One current and two former guests at Bakhita House were among students who attended a special summer school for survivors of Modern Slavery. Horizons Summer School was run by St Mary’s University, Twickenham and took place over eight weeks from 3 July to 23 August. A wide range of classes were available including digital skills, exercise for health, floristry, and career pathways. The organisers were also pleased to be able to link with Kew Gardens to offer a three day introduction to Horticulture course.
Two of the women have told us about the difference that attending the summer school has made to their skills and confidence. One reported:
“I learned more how to use a computer, learn from home online and developed my awareness of how essential digital skills in daily activities. English has improved my communication skills and word vocabulary.
Career pathways, employability skills, life skills and life stories served as guidance on choosing a career and setting goals. Learning from previous students’ life stories and achievements contributed motivation and inspiration. It served hope and courage, despite challenges, students continued to succeed. It helped me build my confidence.
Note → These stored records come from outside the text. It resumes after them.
a mean-field microkinetic model on RPBE//rev-vdW-DF2 (worse than guessing on published processes) predicts that thermal atomic layer deposition of iridium on Ir(111) from alternating pulses of IrF6 and AlH3(N(CH3)3) (doses: 10 Pa for 2 s then 100 Pa for 10 s, with 5 s purges) (remark: this model missed its lab check; no growth of Ir, with solid AlF3 favoured; that may be false, as this functional puts deposition too far uphill) has a net growth per cycle (GPC) of Ir at 100 °C of 0.00 atoms/nm².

crystal, symmetry, case, functional, result
Nb2SeS, P-6m2, -, DFT-PBE, density of states within about 0.2 eV of the Fermi energy 0.720 states/eV per atom; mean Fermi velocity ⟨v_F⟩ 4.653 10⁵ m/s
Zr5CN4, I4/m, -, DFT (r2SCAN), density of states within about 0.2 eV of the Fermi energy 0.289 states/eV per atom
PdPtSi2, Pmc21, "[010], [100] shear strain component = +4.5%", PBEsol+SOC, density of states within about 0.2 eV of the Fermi energy 0.267 states/eV per atom
CuNi4Co3, P4mm, uniaxially strained by +2% along [100], DFT-PBE, density of states within about 0.2 eV of the Fermi energy 1.240 states/eV per atom; degree of spin polarisation around E_F -72.73 %; maximum atom-resolved spin moment 1.739 Bohr magnetons; strain energy per atom 3.078 meV per atom; uniaxial stress (tension positive) 4.417 GPa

The programme gave me an amazing experience. I will always remember and thank everyone who made up this programme because it served as many ways to get out of the traumatic experience. It made a change and lead me to the path of having brighter future with freedom and a successful career.”
Horizons summer school was created by the the Bakhita Centre for Research on Slavery, Exploitation and Abuse at St Mary’s University. It is the first of its kind in the UK, and aims to address the challenges in accessing education for survivors of Modern Slavery and Human Trafficking, especially during the summer months when other establishments are closed.
Another Bakhita House guest loved the wide range of classes offered by the summer school and told us:
“I like the Horizon Summer School very much because I have learned new IT skills, such as how to work in excel and power point. I found very useful the healthy food classes, it helped me understand how to mix the ingredients and follow a balanced diet. I particularly enjoyed poetry and drama, it made me feel excited and happy as it’s been a beautiful experience for me. I am grateful for Bakhita House by providing me with the opportunity that enhanced my life.”
Twelve students also attended the Building Bridges Conference in July, organised by Migrants Help, entitled ‘Facing adversity – coming together to support people seeking asylum and those working in the sector’. The students found it empowering to hear the contributions of survivors on the Conference panel.
Sixteen students from thirteen nationalities attended Horizons Summer School and fourteen of them Graduated in a celebration on 24th August. The graduation day ended with a macramé workshop, delivered by a survivor of human trafficking who is now living in Ireland and delivers these workshops to businesses and organisations. This workshop ended the day with a calm and positive environment where people could talk, reflect and enjoy each other’s company.
Alongside the support received through Bakhita House, the summer school gave these three women a real boost to their confidence and wellbeing, and showed them that they can be ambitious and achieve their goals.